▶ PROBLEMS TO WORK ON
**a.** Decide whether each statement below agrees with the text on database fundamentals. For each, answer yes or no and quote the words of the text that decide it.
(i) On the Atlanta map, state highways are shown in green.
(ii) Implementing a model usually costs more than experimenting with reality.
(iii) Contour lines on a map correspond to something physical in reality.
**b.** Using the text on database fundamentals, answer each question below on its own line, marked as the questions are.
(i) Which continent looks too thin on the map that is not to scale?
(ii) What color does the Atlanta map use for US Interstate system roads?
(iii) Which two neighborhoods are named as examples of places spelled out with letters?

▶ TEXT FOR ANALYSIS
# Databases

## Fundamentals of Databases

Notice a tyop typo? Please submit an issue or open a PR.

# Fundamentals of Databases

## Overview

We define a database as a model of reality, a definition that raises two important questions:

1. Why use models at all?
2. When is it appropriate to use a database management system (DBMS) to create such a model?

## Why Use Models

Why should we use models at all? First, models help us examine and manage parts of the real world. Second, the costs of implementing a model are often considerably lower than the costs of using or experimenting with reality.

We can build models that correspond to many different slices of reality. For example, we can create a model of the US economy, which might allow us to observe the effects of proposed laws before implementing them in society. We might model a tsunami warning system that we could use to save humans, crops, and livestock. A model that simulates traffic can aid in determining where to build roads.

A fundamental problem we encounter when building models is that we must agree on the reality we want to represent and the elements of reality we've chosen to include in our model.

## A Map is a Model of Reality

Consider this map of the world.

What's wrong with it? First, we typically expect north to face "up" on a map. Let's fix that.

North is now "up," but the countries are not to scale; South America, for example, looks too thin. The map also portrays land with the color blue, yet we generally expect water to be blue and land to be green or tan.

Here is a map where everything looks right.

From this example, we can see that using models to communicate information effectively requires first establishing and conforming to a set of shared expectations.

## Map Example

Let's look at a more detailed map, this time of Atlanta, Georgia.

This map contains a language to describe reality. In that language, different colors label different kinds of roads. For example, the map depicts US Interstate system roads in blue, state highways in green, and more minor roads in yellow.

We have letters available to spell the names of places, such as the East Point and College Park neighborhoods. We have symbols available to indicate forests, airports, and other points of interest.

It's important to understand that a model may contain errors. This map might be outdated, describing aspects of reality that have changed since its publication, or it might be flat-out wrong and convey a world that never existed.

A model may contain information that is useful but doesn't have any physical counterpart in reality. For example, maps may have contour lines, which we create to help us better visualize topography.

▶ DATA FOR REVIEW
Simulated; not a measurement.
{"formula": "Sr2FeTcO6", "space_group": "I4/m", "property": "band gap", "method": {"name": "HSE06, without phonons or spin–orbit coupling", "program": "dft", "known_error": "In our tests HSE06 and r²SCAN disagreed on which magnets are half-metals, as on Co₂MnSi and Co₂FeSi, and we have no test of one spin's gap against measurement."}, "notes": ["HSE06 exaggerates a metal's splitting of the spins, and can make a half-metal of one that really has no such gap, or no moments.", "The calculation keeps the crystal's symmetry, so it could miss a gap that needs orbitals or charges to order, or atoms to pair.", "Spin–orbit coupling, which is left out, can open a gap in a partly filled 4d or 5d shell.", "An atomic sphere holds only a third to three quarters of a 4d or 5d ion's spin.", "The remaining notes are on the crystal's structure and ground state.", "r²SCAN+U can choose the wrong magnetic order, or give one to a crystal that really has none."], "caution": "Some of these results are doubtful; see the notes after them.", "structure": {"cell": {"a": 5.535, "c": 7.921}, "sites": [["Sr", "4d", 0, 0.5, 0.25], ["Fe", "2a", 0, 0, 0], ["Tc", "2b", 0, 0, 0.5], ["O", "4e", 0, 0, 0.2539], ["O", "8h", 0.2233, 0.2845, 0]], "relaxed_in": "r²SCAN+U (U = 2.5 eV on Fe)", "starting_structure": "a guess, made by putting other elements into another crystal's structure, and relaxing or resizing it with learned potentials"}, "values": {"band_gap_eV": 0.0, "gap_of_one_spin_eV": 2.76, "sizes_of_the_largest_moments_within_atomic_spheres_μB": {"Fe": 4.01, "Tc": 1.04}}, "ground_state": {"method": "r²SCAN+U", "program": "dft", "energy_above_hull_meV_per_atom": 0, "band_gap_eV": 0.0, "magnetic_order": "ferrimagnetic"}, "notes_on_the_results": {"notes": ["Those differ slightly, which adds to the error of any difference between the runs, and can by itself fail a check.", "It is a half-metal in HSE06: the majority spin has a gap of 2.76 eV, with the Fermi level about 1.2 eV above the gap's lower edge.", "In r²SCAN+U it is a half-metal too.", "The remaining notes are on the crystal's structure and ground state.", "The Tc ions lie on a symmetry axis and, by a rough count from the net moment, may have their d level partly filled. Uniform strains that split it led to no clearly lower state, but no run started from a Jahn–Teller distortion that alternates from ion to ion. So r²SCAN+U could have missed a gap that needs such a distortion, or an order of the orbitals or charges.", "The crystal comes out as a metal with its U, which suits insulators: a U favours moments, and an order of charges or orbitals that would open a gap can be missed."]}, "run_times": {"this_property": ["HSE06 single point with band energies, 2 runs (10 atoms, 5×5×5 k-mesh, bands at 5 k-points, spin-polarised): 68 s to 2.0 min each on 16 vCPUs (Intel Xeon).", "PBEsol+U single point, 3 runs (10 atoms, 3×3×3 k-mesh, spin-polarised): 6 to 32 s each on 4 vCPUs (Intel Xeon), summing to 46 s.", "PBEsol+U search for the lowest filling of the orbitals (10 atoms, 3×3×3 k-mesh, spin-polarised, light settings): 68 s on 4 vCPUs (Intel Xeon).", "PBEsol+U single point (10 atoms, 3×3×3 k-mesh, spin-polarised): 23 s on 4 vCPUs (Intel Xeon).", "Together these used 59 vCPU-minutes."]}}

--

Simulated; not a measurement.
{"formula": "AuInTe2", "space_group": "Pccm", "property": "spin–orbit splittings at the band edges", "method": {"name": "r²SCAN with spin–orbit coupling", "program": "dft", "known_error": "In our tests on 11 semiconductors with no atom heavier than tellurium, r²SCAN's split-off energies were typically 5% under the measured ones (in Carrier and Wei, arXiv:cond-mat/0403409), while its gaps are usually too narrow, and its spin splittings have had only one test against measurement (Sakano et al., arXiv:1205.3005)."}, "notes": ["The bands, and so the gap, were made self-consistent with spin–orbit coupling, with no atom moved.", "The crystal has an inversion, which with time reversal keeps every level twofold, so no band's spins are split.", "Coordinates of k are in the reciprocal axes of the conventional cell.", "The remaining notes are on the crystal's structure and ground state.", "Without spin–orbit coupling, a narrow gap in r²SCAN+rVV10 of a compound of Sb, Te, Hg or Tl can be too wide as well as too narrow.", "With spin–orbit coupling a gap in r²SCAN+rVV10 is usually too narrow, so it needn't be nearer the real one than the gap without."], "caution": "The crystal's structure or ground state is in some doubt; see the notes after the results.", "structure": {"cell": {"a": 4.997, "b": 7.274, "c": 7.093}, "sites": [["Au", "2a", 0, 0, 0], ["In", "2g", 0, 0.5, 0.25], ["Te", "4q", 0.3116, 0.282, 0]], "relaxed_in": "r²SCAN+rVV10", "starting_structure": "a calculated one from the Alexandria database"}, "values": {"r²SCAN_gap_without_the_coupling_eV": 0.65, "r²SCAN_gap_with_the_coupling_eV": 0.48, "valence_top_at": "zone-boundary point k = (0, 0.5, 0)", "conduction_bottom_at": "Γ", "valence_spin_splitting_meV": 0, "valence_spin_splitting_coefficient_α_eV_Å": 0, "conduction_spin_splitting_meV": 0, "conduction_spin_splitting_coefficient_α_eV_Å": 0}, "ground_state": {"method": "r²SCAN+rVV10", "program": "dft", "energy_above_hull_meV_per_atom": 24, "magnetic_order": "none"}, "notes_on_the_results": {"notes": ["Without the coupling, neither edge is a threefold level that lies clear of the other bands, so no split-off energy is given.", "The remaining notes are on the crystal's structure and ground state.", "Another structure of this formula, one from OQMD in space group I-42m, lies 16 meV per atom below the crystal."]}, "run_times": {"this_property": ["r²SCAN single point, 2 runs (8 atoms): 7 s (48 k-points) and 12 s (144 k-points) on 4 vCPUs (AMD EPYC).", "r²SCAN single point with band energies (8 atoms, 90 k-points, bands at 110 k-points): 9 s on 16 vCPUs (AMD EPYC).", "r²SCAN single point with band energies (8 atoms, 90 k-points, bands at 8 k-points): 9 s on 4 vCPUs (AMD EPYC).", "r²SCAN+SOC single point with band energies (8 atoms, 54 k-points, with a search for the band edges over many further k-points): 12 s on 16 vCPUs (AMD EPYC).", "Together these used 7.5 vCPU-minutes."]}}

▶ WRITTEN RESPONSES
**a.**
(i) Yes: "state highways in green"
(ii) No: "the costs of implementing a model are often considerably lower than the costs of using or experimenting with reality"
(iii) No: "information that is useful but doesn't have any physical counterpart in reality. For example, maps may have contour lines"

**b.**
(i) South America
(ii) Blue
(iii) East Point and College Park